Related: Hate Speech Trial of Far-Right Pegida Party Founder Begins in Germany

Just last week, a man who says he carries a Glock to defend himself from refugees made big wins in the latest round of voting in the Austrian presidential election. Norbert Hofer, candidate of the anti-immigrant Freedom Party (FPOe) took home almost 37 percent of the vote out of five candidates.

Right-wing nationalism has also seen a surge of support in recent elections in France, Greece, Finland, Sweden, Slovakia, Hungary, Switzerland, Italy, the Netherlands, and Denmark.

However, there isn't a one-size-fits-all roadmap to understanding the rightward shift in each country. Each nationalist party has its own distinct set of objectives, which are responding to the specific circumstances of their country. For example, the rise of UKIP reflects a growing desire among some voters in the UK to leave the European Union entirely. In part, that desire is driven by anti-immigrant sentiment, but not entirely.

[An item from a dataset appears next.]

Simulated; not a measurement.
{"formula": "C10H16CaCuO10", "space_group": "P-1", "property": "refractive index and optical absorption", "method": {"name": "r²SCAN+rVV10 by independent particles, moved to HSE06's gap, without excitons, local fields, phonons or spin–orbit coupling", "program": "dft", "known_error": "We have no test on magnets, and in our tests on 54 other crystals with direct gaps over 1.2 eV, it missed the refractive index measured below the gap by 3% on average."}, "notes": ["In a magnet one shift for all transitions is crude, and those within an ion's own shell, which colour many such crystals, are missing. Local fields would lower the index and the absorption most for light polarised perpendicular to its layers. In our tests on four layered semiconductors, that index less the one within the layers was 0.2 to 0.6 too high, so a large birefringence may be half the real one, and a small one many times too small or of the wrong sign.", "The onsets share the error of HSE06's gap. In our tests on nine magnetic oxides of copper, HSE06's gap was always wider than the measured one, by 1.4 eV on average.", "The remaining notes are on the crystal's structure and ground state.", "r²SCAN binds monovalent Cu in oxides too weakly against divalent Cu and the metal, by about 0.1 eV for each Cu atom in our test against measurement. So it makes Cu₂O unstable against CuO and Cu, though the real one is stable.", "Without a U, the gap in r²SCAN+rVV10 of a compound with moments on an open d shell can be several times too narrow.", "r²SCAN+rVV10 can choose the wrong magnetic order, or give one to a crystal that really has none."], "caution": "Some of these results are doubtful; see the notes after them.", "values": {"refractive_index_at_long_wavelengths": 1.59, "electronic_permittivity": 2.53, "refractive_index_at_589_nm": 1.61, "refractive_index_at_589_nm_by_polarisation": {"perpendicular to the bc plane": 1.5, "at 39° from c": 1.61, "at 50° from b": 1.7}, "birefringence_at_long_wavelengths": 0.177, "birefringence_at_589_nm": 0.193, "abbe_number": 46, "onset_of_direct_absorption_at_1_per_μm_eV": 4.45, "onset_above_band_gap_eV": 0.27, "onset_of_direct_absorption_at_10_per_μm_eV": 4.98, "direct_absorption_at_589_nm_per_μm": 0, "efficiency_of_an_ideal_solar_cell_0.5_μm_thick_by_direct_absorption_percent": 0.0}, "structure": {"cell": {"a": 8.713, "b": 9.526, "c": 9.571, "alpha": 79.26, "beta": 67.62, "gamma": 74.51}, "sites": [["Ca", "2i", -0.0031, 0.2461, 0.2441], ["Cu", "2i", 0.1818, 0.1179, 0.7903], ["H", "2i", 0.1388, 0.8889, 0.4194], ["H", "2i", 0.1504, 0.9732, 0.5364], ["H", "2i", 0.1562, 0.5048, 0.0401], ["H", "2i", 0.1645, 0.3811, 0.953], ["H", "2i", 0.2414, 0.5247, 0.3698], ["H", "2i", 0.1815, 0.7025, 0.2021], ["H", "2i", 0.4254, 0.3996, 0.2717], ["H", "2i", 0.4367, 0.5117, 0.3933], ["H", "2i", 0.3792, 0.6154, 0.0767], ["H", "2i", 0.3724, 0.737, 0.1993], ["H", "2i", 0.4586, 0.1497, 0.6197], ["H", "2i", 0.4828, 0.9542, 0.8207], ["H", "2i", 0.4512, 0.1269, 0.023], ["H", "2i", 0.4467, 0.238, 0.1515], ["H", "2i", 0.4564, 0.8315, 0.5805], ["H", "2i", 0.4325, 0.7093, 0.4779], ["C", "2i", 0.2036, 0.2433, 0.491], ["C", "2i", 0.217, 0.4063, 0.659], ["C", "2i", 0.2131, 0.8146, 0.9073], ["C", "2i", 0.2071, 0.9866, 0.08], ["C", "2i", 0.3146, 0.3338, 0.5103], ["C", "2i", 0.3566, 0.4497, 0.378], ["C", "2i", 0.3004, 0.8432, 0.0076], ["C", "2i", 0.3087, 0.7166, 0.129], ["C", "2i", 0.4799, 0.2293, 0.5196], ["C", "2i", 0.482, 0.8603, 0.9059], ["O", "2i", 0.1446, 0.8768, 0.5202], ["O", "2i", 0.1601, 0.4007, 0.0514], ["O", "2i", 0.1644, 0.2685, 0.3763], ["O", "2i", 0.1757, 0.6946, 0.9214], ["O", "2i", 0.1718, 0.1037, -0.0039], ["O", "2i", 0.1696, 0.3227, 0.7827], ["O", "2i", 0.1592, 0.1398, 0.5951], ["O", "2i", 0.1881, 0.5406, 0.6572], ["O", "2i", 0.1819, 0.9144, 0.8047], ["O", "2i", 0.1707, 0.9926, 0.2176]], "relaxed_in": "r²SCAN+rVV10", "starting_structure": "a measured one from the Crystallography Open Database"}, "ground_state": {"method": "r²SCAN+rVV10", "program": "dft", "energy_above_hull_meV_per_atom": 120, "magnetic_order": "ferromagnetic", "kind_of_order_is_decided_in_this_method": false}, "notes_on_the_results": {"notes": ["Every transition is moved up by 1.94 eV, which makes the least direct gap 4.45 eV, as in HSE06. The band gap in HSE06 is 4.18 eV, and without a phonon or the flip of a spin nothing is absorbed between the two.", "The transition across r²SCAN+rVV10's least direct gap, at Γ, is weak: its Kane energy 2|p|²/m is 0.07 eV, as a mean over polarisations. That is summed over the 2 transitions within about 0.03 eV of the lowest. The first transition at that point whose mean Kane energy is 1 eV or more lies 2.95 eV higher.", "Some polarisation reaches 1 per μm at 4.45 eV, but from 6.21 to 6.55 eV none does, and only at 7.05 eV do they all. The first polarisation lies at 46° from b and the last nearly perpendicular to the bc plane, 83° apart. In between, the strongest absorption falls back to 0.00 per μm, at 4.70 eV.", "Up to 11 eV, the mean ε₂, smoothed by 0.1 eV, has peaks of 1.2 at 5.4 eV, 0.98 at 7.4 eV and 1.9 at 9.0 eV.", "A weaker band lies below the main absorption, and the onset at 1 per μm may be either's.", "The remaining notes are on the crystal's structure and ground state.", "The crystal's relaxation moved far from the starting structure.", "Its volume ends 6% smaller than in the measured structure from which it began. The calculation leaves out thermal and zero-point expansion.", "The magnetic order is undecided, since the lowest states are too close to rank with confidence."]}, "run_times": {"this_property": ["HSE06 single point with band energies (76 atoms, 12 k-points, bands at 7 k-points, spin-polarised): 3.7 min on 32 vCPUs (Intel Xeon).", "r²SCAN+rVV10 single point with independent-particle optics (76 atoms, 75 k-points, 332 bands, k·p interpolation between the k-points, spin-polarised): 4.5 min on 16 vCPUs (AMD EPYC).", "r²SCAN+rVV10 single point with independent-particle optics (76 atoms, 75 k-points, 1 k-point for the optics, 114 empty bands, spin-polarised): 4.5 min on 16 vCPUs (AMD EPYC).", "Together these used 4.4 vCPU-hours."]}}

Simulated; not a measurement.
{"formula": "MgCoSn4", "space_group": "P4/mmm", "property": "orbital make-up of the electronic states", "method": {"name": "r²SCAN, with Löwdin's projections of the states", "program": "our DFT code", "known_error": "In our tests on 61 crystals, our DFT code and VASP agreed within 0.05 eV on a centre and 1 point on a share nine times in ten, but another choice of orbitals often changes a share by 10 to 60% of itself, and typically moves a centre by 0.1 eV, or by 0.3 for an early metal's d and 0.7 for a metal's p."}, "notes": ["Our DFT code projects the states on free atoms' orbitals, made orthogonal by Löwdin's method, and our own script averages over energy, so counts and shares are approximate.", "A shell's centre is the mean energy of the middle 80% of its filled states, over all its element's atoms, and its marks are the means around their 10% and 90% points. Its count includes its share of the bonds, so a formally empty shell has one too.", "Energies are from the Fermi level, and states are counted down to −12 eV, or −17 for Sn 5s and Sn 5p. A shell may have gaps between its marks, so its centre is a mean and needn't be a level. Weight in a distant band can pull a mark far out, and the centre too.", "Densities of states are of both spins, and are converged to about 5%, except beside narrow peaks and in dips. Those at the Fermi level are averaged over about 0.1 eV, so beside a steep edge they take in its tail.", "The rest of the states lies in shells that aren't named, such as most elements' outer s, or in no orbital, as between the atoms. Most metals' empty p shells aren't projected on, so their neighbours' counts and shares take in part of that weight.", "These states are calculated without spin–orbit coupling, which would split Sn 5p.", "The remaining notes are on the crystal's structure and ground state.", "r²SCAN puts the magnetic metals Cr, Fe and Co too low in energy beside many of their compounds, so one that has been made can seem unstable, most of all where that element is among its competing phases. r²SCAN puts grey tin, the reference for Sn, about 0.1 eV per atom too far below white tin, the metal (against the real difference in Mehl et al., arXiv:2010.07168). So a metal's formation energy can be about 0.1 eV too high for each Sn atom, as our fit to measured intermetallics also finds, with a wide scatter. That changes its energy above the hull only where elemental Sn is a competing phase."], "caution": "The crystal's structure or ground state is in some doubt; see the notes after the results.", "structure": {"cell": {"a": 4.398, "c": 7.382}, "sites": [["Mg", "1a", 0, 0, 0], ["Co", "1d", 0.5, 0.5, 0.5], ["Sn", "4i", 0, 0.5, 0.2928]], "relaxed_in": "r²SCAN", "starting_structure": "a calculated one from the Open Quantum Materials Database"}, "values": {"filled_shells": {"Co 3d": {"electrons_per_atom": 8.1, "centre_eV": -1.48, "lower_mark_eV": -3.0, "upper_mark_eV": -0.6}, "Sn 5s": {"electrons_per_atom": 1.5, "centre_eV": -7.24, "lower_mark_eV": -10.1, "upper_mark_eV": -2.2}, "Sn 5p": {"electrons_per_atom": 2.8, "centre_eV": -3.25, "lower_mark_eV": -7.8, "upper_mark_eV": -0.7}}, "states_at_the_fermi_level_per_eV_per_atom": 0.5, "mean_states_per_eV_per_atom_in_ranges_from_the_fermi_level": {"−1.5 to 0 eV": 0.9, "−0.3 to 0 eV": 0.46, "0 to 0.3 eV": 0.46, "0 to 1.5 eV": 0.41}, "shares_at_the_fermi_level_percent": {"Sn 5p": 50, "Co 3d": 31, "Sn 5s": 13, "the rest": 6}, "states_at_the_fermi_level_per_eV_per_atom_of_its_element": {"Co 3d": 0.93, "Sn 5s": 0.096, "Sn 5p": 0.37}}, "ground_state": {"method": "r²SCAN", "program": "our DFT code", "energy_above_hull_meV_per_atom": 121, "magnetic_order": "antiferromagnetic", "kind_of_order_is_decided_in_this_method": false}, "notes_on_the_results": {"notes": ["Within 1.5 eV of the Fermi level the density of states, per eV and atom and averaged over about 0.1 eV, is highest (1.23) at −1.40 eV. It stays above half of that from −1.68 to −0.43 eV, which reaches beyond those 1.5 eV. Within 1.5 eV of the Fermi level it is lowest (0.30) at +1.20 eV.", "The remaining notes are on the crystal's structure and ground state.", "The magnetic order is undecided, since the lowest states are too close to rank with confidence. Only some starts reach its moments, and DFT often gives such a metal moments that the real one lacks, so this one's may not be real."]}, "run_times": {"this_property": ["Our DFT code, r²SCAN single point with density of states, 2 runs (12 atoms, 12×12×12 k-mesh for the density of states, spin-polarised): 57 s (6×6×6 k-mesh) and 76 s (10×10×10 k-mesh) on 16 vCPUs (Intel Xeon)."]}}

Meanwhile, politicians from the neo-Fascist Golden Dawn pandered to Greeks who became disenfranchised during the financial crisis, and said that they risked becoming a minority in their own country if the government allowed refugees to settle in Greece.

In her weekly podcast, Merkel urged EU member states to avoid seeking national solutions to European problems. On Saturday, the German Interior Minister Thomas De Maiziere announced plans to ask the European Commission to extend temporary border controls within the Schengen zone of passport-free travel until late May, to keep EU nations from independently tightening their borders.

A German government official said the request was a joint initiative by Germany, France, Austria, Belgium, Denmark, and Sweden and the letter would be sent to Brussels on Monday.

Germany took in more than one million refugees last year. The flow of asylum seekers into western Europe has significantly slowed since Austria and Balkan countries introduced border checks, and a deal with Turkey created a system for returning refugees and migrants from Greece to Turkey, even if they made it to EU territory on the dangerous Aegean Sea crossing.